Watching high-def DVDs on the Xbox 360 requires a $200 external player.
John Rodman, Xbox group product manager, said Microsoft decided to leave that feature out of the Elite because "we don't want to force people to pay for scenarios that might not be relevant or interesting to them."
He called the announcement "the worst kept secret in the video-game business."
Video-game blogs and tech-news outlets have been thick with rumors about the Elite since last week. An Xbox 360 with a larger hard drive has been expected almost since the console was introduced in November 2005.

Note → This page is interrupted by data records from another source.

{"compound": "As2 Si1 Zn1", "space_group": "R3m", "method": "r²SCAN", "lightness (L*)": 64, "a*": -1, "b*": -4, "C* (CIELAB color)": 4}
{"compound": "BaPd2Zn2", "space_group": "I4/mmm", "method": "r²SCAN", "lightness (L*)": 81, "a*": -3, "b*": 12, "C* (CIELAB color)": 13}
{"compound": "Ba2CaBiO6", "space_group": "Fm-3m", "method": "r²SCAN", "lightness (L*)": 34, "a*": -2, "b*": -8, "C* (CIELAB color)": 8}
{"compound": "Au1 Ga4 La2 Pt3", "space_group": "P-4m2", "method": "r²SCAN", "lightness (L*)": 79, "a*": 4, "b*": 5, "C* (CIELAB color)": 6}
{"compound": "Cu1 Pd3 Zn2", "space_group": "P4/mmm", "method": "r²SCAN", "lightness (L*)": 80, "a*": 1, "b*": 4, "C* (CIELAB color)": 4}
{"compound": "C4 Sc1 Zr3", "space_group": "P2/c", "method": "r²SCAN", "lightness (L*)": 73, "a*": 1, "b*": 7, "C* (CIELAB color)": 8}
{"compound": "Al2 N1 O1 Y6", "space_group": "Fm-3m", "method": "r²SCAN", "lightness (L*)": 81, "a*": 5, "b*": 0.00, "C* (CIELAB color)": 5}
{"compound": "Au1 Sn1", "space_group": "Cmcm", "method": "r²SCAN", "lightness (L*)": 91, "a*": 2, "b*": 8, "C* (CIELAB color)": 8}
{"compound": "Al4 Ir1 Si2 Sr1", "space_group": "P4/mmm", "method": "r²SCAN", "lightness (L*)": 75, "a*": -3, "b*": 1, "C* (CIELAB color)": 3}
{"compound": "ordered Mg0.5Zn0.5Pt", "space_group": "P4/mmm", "method": "r²SCAN", "lightness (L*)": 81, "a*": 0.00, "b*": 5, "C* (CIELAB color)": 5}
{"compound": "B1 Nb10 Si6", "space_group": "P-31m", "method": "r²SCAN", "lightness (L*)": 78, "a*": 3, "b*": 4, "C* (CIELAB color)": 5}
{"compound": "Co1 Mn2 S4", "space_group": "Fd-3m", "method": "r²SCAN", "lightness (L*)": 64, "a*": -6, "b*": -2, "C* (CIELAB color)": 6}
{"compound": "Cu2 Ge2 Mg2 Sr1", "space_group": "R-3m", "method": "r²SCAN", "lightness (L*)": 72, "a*": 1, "b*": -2, "C* (CIELAB color)": 3}
{"compound": "Ca2Cu3P4", "space_group": "Ibam", "method": "r²SCAN", "lightness (L*)": 68, "a*": -2, "b*": 0.00, "C* (CIELAB color)": 2}
{"compound": "Sr2RuZn6", "space_group": "P-3m1", "method": "r²SCAN", "lightness (L*)": 82, "a*": 0.00, "b*": -1, "C* (CIELAB color)": 1}
{"compound": "SrCa3Al8", "space_group": "R3m", "method": "r²SCAN", "lightness (L*)": 78, "a*": 8, "b*": -7, "C* (CIELAB color)": 10}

According to WC, F on the O site (4-fold site) in LaSbO4 (C2/c, #15) (1/16 substitution) has a total magnetic moment per cell of 0.927 Bohr magnetons and a largest atomic spin magnetic moment of 0.288 Bohr magnetons.
According to r2SCAN, the (001) facet of nickel vanadium oxide NiV2O6 (C2/c, #15) (10.6 Å slab) has a surface energy per unit area of 0.92 J m⁻².
At the r2SCAN level, Mn4Si3Ge (R3) shows a magnetization M of 1.03 μB per atom.
At the r2SCAN+SOC level, Zr substituting for Ca in CaRuNiSi2 (I-4m2) (1 in 5) shows a density of states within about 0.4 eV of the Fermi energy of 0.415 states/eV per atom.
At the MACE-MPA-0 (machine-learned potential) level, Cu on the Fe site in FeAl2 intermetallic (P4/mmm, #123) (1/8 substitution) shows an energy of substitution of 0.57 eV.
At the r2SCAN level, the (100) facet of cesium lithium cadmium telluride CsLiCdTe2 (I-4m2, #119) (9.2 Å slab) shows a surface energy per unit area of 0.35 J m⁻².
According to LDA, Br on the F site in potassium thallium gallium fluoride K2TlGaF6 (R-3, #148) (1/18 substitution) (remark: doubtful: it includes the strain energy of another functional's geometry) has an energy of substitution of 2.30 eV.
At the PBEsol level, Cd on the In site (site 2 of 2) in sodium scandium indium chloride NaScIn2Cl6 (R3, #146) (1/8 substitution) shows an energy of substitution of 1.17 eV.
At the PBEsol level, Cr8B3C (C2, #5) shows a density of states within about 0.4 eV of the Fermi energy of 0.800 states/eV per atom and an enthalpy of mixing ΔH_mix from the Fddd end members Cr2B and Cr2C of -11.67 meV per atom.
According to r2SCAN, a neutral La interstitial in La2TiIr4Ge3 (P-4m2) (30-atom cell) has a displacement d_max of the most displaced host atom of 1.848 Å.
At the r2SCAN+SOC level, a neutral Pt-on-Ga antisite (site 1 of 3) in Ca2Pt3InGa4 (P-4m2) (30-atom cell) shows a density of states within about 0.4 eV of the Fermi energy of 0.428 states/eV per atom.
At the rev-vdW-DF2 level, Pt on the Au site (12-fold site) in Au6Ag intermetallic (P4/mmm, #123) (1/24 substitution) shows a density of states within about 0.4 eV of the Fermi energy of 0.293 states/eV per atom.
At the r2SCAN level, the (010) facet of indium manganese fluoride InMnF3 (Ama2, #40) (13.5 Å slab) (remark: not the ground state) shows a magnetization M of 1.00 μB per atom.
At the HSE06 level, Na substituting for Ag in AgAlTe2 (I-42d) (1 in 8) shows a lattice parameter a of 6.441 Å, a c-axis length of 12.04 Å, an average bond length at the dopant site (4 nearest neighbors) of 2.942 Å and a relative variation of the volume per atom of 1.273 %.
At the r2SCAN+D3(BJ) level, N substituting for P (site 1 of 8) in Ga3Al3B2P8 (R3m) (1 in 24) shows an energy of substitution of 0.16 eV.
According to PBEsol, Ca2Ta3NbRu6 intermetallic (I4mm, #107) has a density of states within about 0.4 eV of the Fermi energy of 0.568 states/eV per atom, a polycrystalline shear modulus in the Voigt-Reuss-Hill approximation of 80.55 GPa, an E_Hill of 205.5 GPa, a maximum zone-centre vibrational frequency of the computational cell of 263.9 cm-1, an enthalpy of mixing ΔH_mix from the P4/mmm end members CaNb2Ru3 and CaTa2Ru3 of 0.310 meV per atom and an isotropic Poisson ratio (VRH) of 0.275.
At the LDA level, In on the Ga site in VRh3Ga2 intermetallic (P4/mmm, #123) (1/8 substitution) (remark: doubtful: it includes the strain energy of another functional's geometry) shows an energy of substitution of 1.03 eV.
According to r2SCAN, Ga on the In site in indium aluminum arsenide InAl2As3 (Cc, #9) (1/8 substitution) has an energy of substitution of -0.06 eV.
According to MACE-MPA-0 (machine-learned potential), WCoGe (P-62m) (remark: without LO-TO splitting) has a top zone-centre optical mode of 285 cm-1.
According to PBEsol, HfRh2Zn intermetallic (Fm-3m, #225) has a density of states within about 0.4 eV of the Fermi energy of 0.262 states/eV per atom.
At the PBEsol level, the (10-10) facet of wurtzite CdSe (11.2 Å slab) shows a computed Eg (direct) of 1.135 eV. In experiments on bulk CdSe (P63mc), the band gap is 1.7 eV (bulk).
According to r2SCAN, Hf substituting for Sc in Sc2Ru3Ni (R-3m) (1 in 8) has a lattice parameter a of 5.091 Å, a c-axis length of 12.40 Å, an average bond length at the dopant site (16 nearest neighbors) of 3.007 Å and a relative variation of the volume per atom of -0.012 %.
According to r2SCAN, the (001) facet of Pt3Cu4 intermetallic (C2/m, #12) (12.2 Å slab) has a density of states within about 0.2 eV of the Fermi energy of 0.493 states/eV per atom.
According to r2SCAN+rVV10, a neutral missing As atom (site 5 of 5) in Ga7P2As5 (Cm, #8) (28 atoms per supercell, pure elements as reference) has a defect formation energy of 3.76 eV.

Microsoft said Tuesday it will also sell a 120 gigabyte hard drive for $180 that can be added to the two existing versions of the Xbox 360: the basic Core System for $300 and the $400 Pro.
Billy Pidgeon, a video-game analyst at IDC, said the addition of a third Xbox 360 configuration could confuse some consumers. He also questioned why someone would buy a 20-gigabyte Xbox 360 Pro for $400 when the Elite version will come with so much more memory.
Rodman said the Pro version "will continue to be the big business driver for us."
He would not provide specifics on how the Elite version might influence Microsoft's broader goal of showing a profit in the Entertainment and Devices Division during the company's next fiscal year, which starts July 1.
The company has no plans to cut prices on the Xbox 360, he said.
That means no change in the competitive landscape at the low end of the market, where the $250 Nintendo Wii is becoming the favorite.
"It's unlikely that either Microsoft or Sony ... is going to compete at that tier," Pidgeon said.
He said the huge memory boost in the Elite version speaks to Microsoft's success in selling content from its Xbox Live Marketplace.
"It's a buy-in to that business model in a bigger fashion," he said.
The Marketplace has seen 135 million downloads of arcade games, additional maps and levels for packaged games and other content. Four months ago, Microsoft started selling movies and TV shows in both standard and high-definition. The company said the Marketplace business has grown 400 percent since then.
It is adding more content providers to the service, including New Line Cinema and the National Geographic Channel, Microsoft also said Tuesday.
"Increasingly they're kind of positioning (the Xbox) as a super set-top box and as a hedge against the kinds of things that Apple and other competitors are doing with their set-top boxes," said analyst Rob Enderle of the Enderle Group.
Compared with the PS3, the Xbox 360 is proving a better fit with other digital-entertainment and home-networking devices, such as Microsoft's Media Center PCs, he said.
"I think it shows a fundamental difference in how the two companies are approaching the market," Enderle said.